Lecturer: Emma Armson (2015)
What is the course about?
Takeovers and Capital Markets Law builds upon the corporate law topics covered in Business Associations. Takeovers and Capital Markets Law focuses on the regulation of securities markets, in particular dealing with continuous disclosure, fundraising, market integrity and takeovers.
Why does the subject interest you?
I enjoy this subject because it presents legal and policy challenges in a practical context. My research focuses on takeover law and policy, and I find the process of weighing up the different policy objectives sought to be achieved particularly interesting. The continuous disclosure provisions raise difficult practical issues relating to when information should be made available to the market. Insider trading and market manipulation also involve interesting policy questions (you’d be surprised!).
Do you have any advice for students who are interested in the course?
It helps to have enthusiasm and an interest in corporate law, and to keep on top of the reading for the course.
How will this course be relevant in the future?
Corporate law can be relevant in a number of different contexts in addition to legal practice, including investment banking, accountancy, journalism and government work. Before becoming an academic, I worked in the corporate law field in a law firm, in legal publishing, as an in-house counsel in a bank subsidiary and for the government in reforming the law.
Student: Angela Su (2013)
Please give us a brief overview of the main topics studied in the course
The main topics included takeovers, continuous disclosure, market misconduct, and fundraising. These topics built upon BA1, with an emphasis on public-listed companies and securities regulation.
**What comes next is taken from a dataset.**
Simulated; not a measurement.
{"formula": "K4(O2)Br3", "space_group": "C2/c", "property": "magnetic ground state among collinear orders", "method": {"name": "r²SCAN+rVV10", "program": "dft", "known_error": "On insulators without a U in our tests, it told rightly whether a magnet has a net moment or is an antiferromagnet in 124 of 135, missed measured ordered moments by 0.4 μB on average, and gave an order to 9 of 22 that really have none. Its competing phases and elements may have used any of our builds. Put on one zero, their energies agreed within 0.13 meV per atom in nine of ten, but about one magnetic run in fifty ended in another state."}, "notes": ["The moments are spins alone, and a site's is that within a sphere whose radius is about 0.4 of its atom's shortest bond.", "This is the lowest state found from eight collinear starts.", "Where the moments lie on non-metals, the gap in r²SCAN+rVV10 can be far narrower than a hybrid functional's."], "caution": "Some of these results are doubtful; see the notes after them.", "structure": {"cell": {"a": 15.347, "b": 8.646, "c": 8.018, "beta": 92.75}, "sites": [["K", "8f", 0.0564, 0.2239, 0.0159], ["K", "8f", 0.2223, 0.427, 0.2812], ["O", "8f", 0.2223, 0.2955, 0.9563], ["Br", "4e", 0, 0.5151, 0.25], ["Br", "8f", 0.1322, 0.1122, 0.4053]], "relaxed_in": "r²SCAN+rVV10", "starting_structure": "a calculated one from the Alexandria database"}, "values": {"magnetic_order": "ferromagnetic", "kind_of_order_is_decided_in_this_method": false, "net_moment_μB_per_formula_unit": 1.0, "magnetisation_T": 0.044, "site_moments_μB": {"O": 0.32}}, "ground_state": {"method": "r²SCAN+rVV10", "program": "dft", "energy_above_hull_meV_per_atom": 53}, "notes_on_the_results": {"notes": ["The lowest orders that were compared lie within 1 meV per magnetic atom of each other, so in this method the crystal would order only below about 10 K, if at all, unless other pairs of spins couple more strongly.", "The magnetic order is undecided, since the lowest states are too close to rank with confidence. One of them has opposed spins and no net moment, and the values are for another."]}}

What were the course assessments and your thoughts about them?
There was a case note that focused on the legal and policy implications of a recent decision. There was also a final take-home (problem question) and class participation.
What did you like about the course?
The course was well-structured, the lecturer was engaging and the classes were interactive due to group exercises and discussion of recent examples. The readings included a range of supplementary materials (e.g. journal articles, ASIC guidance, bid documents, and prospectuses), as well as extracts from the legislation and case law.
Do you have any other thoughts or comments?
Takeovers and Capital Markets Law was a great course for gaining an introduction to some of the practical and policy issues facing listed companies.